EPA Weighs In On Whether Discharges to Groundwater Can Be Subject to the CWA — You Won’t Be Surprised at the Answer

On Monday, EPA issued an Interpretive Statement concluding that point source discharges to groundwater are never subject to NPDES permitting requirements.  EPA did a good job marshalling its arguments – much better than this EPA has done in a number of similar situations.

I have previously noted the difficulties associated with regulating point source discharges to groundwater under the NPDES program, so I’m sympathetic to EPA’s argument.  For example, Massachusetts takes the position that all groundwater eventually discharges to surface water.  That would mean that all point source discharges to groundwater are subject to NDPES permitting.  That is pretty clearly not what Congress intended.

Some courts have tried to avoid this outcome by limiting the applicability of the NPDES program to discharges to groundwater that have a “direct hydrologic connection” to surface water.  However, that approach, while logically compelling, has no basis in the text of the Clean Water Act.

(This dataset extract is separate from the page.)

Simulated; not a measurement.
{"formula": "C18H17N3O", "space_group": "P2_1", "property": "Bader charges", "method": {"name": "r²SCAN+rVV10, with Bader's analysis of the density", "program": "our DFT code", "known_error": "In our tests on over 100 crystals, our DFT code's and VASP's mean charges of an element differed by 0.01 e in the median, and by about 0.3 e at most, in perchlorates, where our DFT code's match a calculation with all the electrons."}, "notes": ["Sites are numbered by element in the order of the structure's list, and are given only where an element's atoms differ by 0.05 e or more.", "A Bader charge is not an oxidation state: in a salt it's usually smaller, and in an alloy it also counts how the atoms share the space.", "Our own script averages the atoms' charges, and gives any maximum of the density on a bond between two like atoms of a non-metal or metalloid to those atoms.", "The remaining notes are on the crystal's structure and ground state.", "In a crystal of molecules, the gap in r²SCAN+rVV10 was typically 35 to 45% narrower than by G₀W₀ in our tests."], "values": {"mean_charges_e": {"C": 0.14, "H": 0.1, "O": -1.28, "N": -1.0}, "charges_of_unlike_sites_e": {"C1": -0.05, "C2": -0.05, "C3": -0.05, "C4": -0.04, "C5": -0.03, "C6": 0.03, "C7": -0.05, "C8": -0.04, "C9": 0.02, "C10": -0.05, "C11": -0.03, "C12": -0.04, "C13": -0.01, "C14": 0.33, "C15": 0.02, "C16": -0.03, "C17": 0.63, "C18": 2.03, "H1": 0.04, "H2": 0.02, "H3": 0.03, "H4": 0.07, "H5": 0.05, "H6": 0.06, "H7": 0.02, "H8": 0.05, "H9": 0.05, "H10": 0.07, "H11": 0.02, "H12": 0.05, "H13": 0.07, "H14": 0.11, "H15": 0.01, "H16": 0.53, "H17": 0.45, "N1": -0.8, "N2": -0.87, "N3": -1.32}, "mean_basin_volumes_Å3": {"C": 10.0, "H": 6.3, "O": 16.8, "N": 14.5}}, "structure": {"cell": {"a": 7.765, "b": 6.849, "c": 13.663, "beta": 103.23}, "sites": [["C", "2a", 0.0242, 0.0077, 0.3232], ["C", "2a", 0.0767, 0.1821, 0.5813], ["C", "2a", 0.09, 0.6897, 0.3975], ["C", "2a", 0.1428, 0.5, 0.656], ["C", "2a", 0.1413, 0.8524, 0.3496], ["C", "2a", 0.1725, 0.6351, 0.1685], ["C", "2a", 0.1934, 0.3376, 0.6081], ["C", "2a", 0.1994, 0.7495, 0.9006], ["C", "2a", 0.2024, 0.5833, 0.0651], ["C", "2a", 0.229, 0.9088, 0.8437], ["C", "2a", 0.2362, 0.7582, 0.0053], ["C", "2a", 0.2992, 0.081, 0.8914], ["C", "2a", 0.3074, 0.9323, 0.053], ["C", "2a", 0.3215, 0.8501, 0.326], ["C", "2a", 0.3257, 0.7613, 0.2225], ["C", "2a", 0.3396, 0.0917, 0.9952], ["C", "2a", 0.3419, 0.9409, 0.1616], ["C", "2a", 0.4414, 0.1768, 0.3906], ["H", "2a", 0.0655, 0.1365, 0.2883], ["H", "2a", 0.0483, 0.7151, 0.1609], ["H", "2a", 0.0905, 0.4999, 0.0218], ["H", "2a", 0.1145, 0.0575, 0.5419], ["H", "2a", 0.1454, 0.6155, 0.8635], ["H", "2a", 0.1827, 0.5701, 0.4198], ["H", "2a", 0.1617, 0.5023, 0.2111], ["H", "2a", 0.1947, 0.9016, 0.7622], ["H", "2a", 0.2329, 0.6223, 0.6751], ["H", "2a", 0.3201, 0.3339, 0.5879], ["H", "2a", 0.318, 0.4868, 0.0756], ["H", "2a", 0.3197, 0.2069, 0.8472], ["H", "2a", 0.3975, 0.2226, 0.0334], ["H", "2a", 0.4119, 0.7745, 0.387], ["H", "2a", 0.4492, 0.6782, 0.2296], ["H", "2a", 0.4656, 0.9517, 0.5776], ["H", "2a", 0.4982, 0.3806, 0.2941], ["O", "2a", 0.4364, 0.1294, 0.4774], ["N", "2a", 0.3832, 0.0965, 0.2152], ["N", "2a", 0.3909, 0.0463, 0.3136], ["N", "2a", 0.4965, 0.3526, 0.3661]], "relaxed_in": "r²SCAN+rVV10", "starting_structure": "a measured one from the Crystallography Open Database"}, "ground_state": {"method": "r²SCAN+rVV10", "program": "our DFT code", "energy_above_hull_meV_per_atom": 168, "magnetic_order": "none"}, "run_times": {"this_property": ["Our DFT code, r²SCAN+rVV10 single point with Bader charges (78 atoms, 60 k-points): 34 s on 16 vCPUs (AMD EPYC)."]}}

Nonetheless, I’m still troubled by EPA’s Interpretive Statement, which fails to come to grips with two related and totally plausible situations.

  • Facility one abuts a river and discharges to the river.  It needs a permit.  Facility two is next door to facility one and has a point source discharge to groundwater 25 feet from the River.  Evidence demonstrates conclusively that essentially all of the contaminants from Facility two’s discharge promptly reach the river.  Why should one facility need a permit, but not the other?
  • Facility A abuts a river and has a point source discharge to the river.  It doesn’t like conditions imposed in its NPDES permit renewal, so it replaces its point source discharge to the River with a point source discharge to abutting groundwater.  All the same contaminants continue to reach the River.  Can Facility A really avoid permitting in this way?

EPA ignored both of these hypotheticals.  Its position is that Congress intended that groundwater discharges should not be subject to NPDES requirements.  The implication is that, if Congress does not like the outcome of these hypotheticals, Congress can amend the Clean Water Act.

Count me among those not completely satisfied by that knowledge.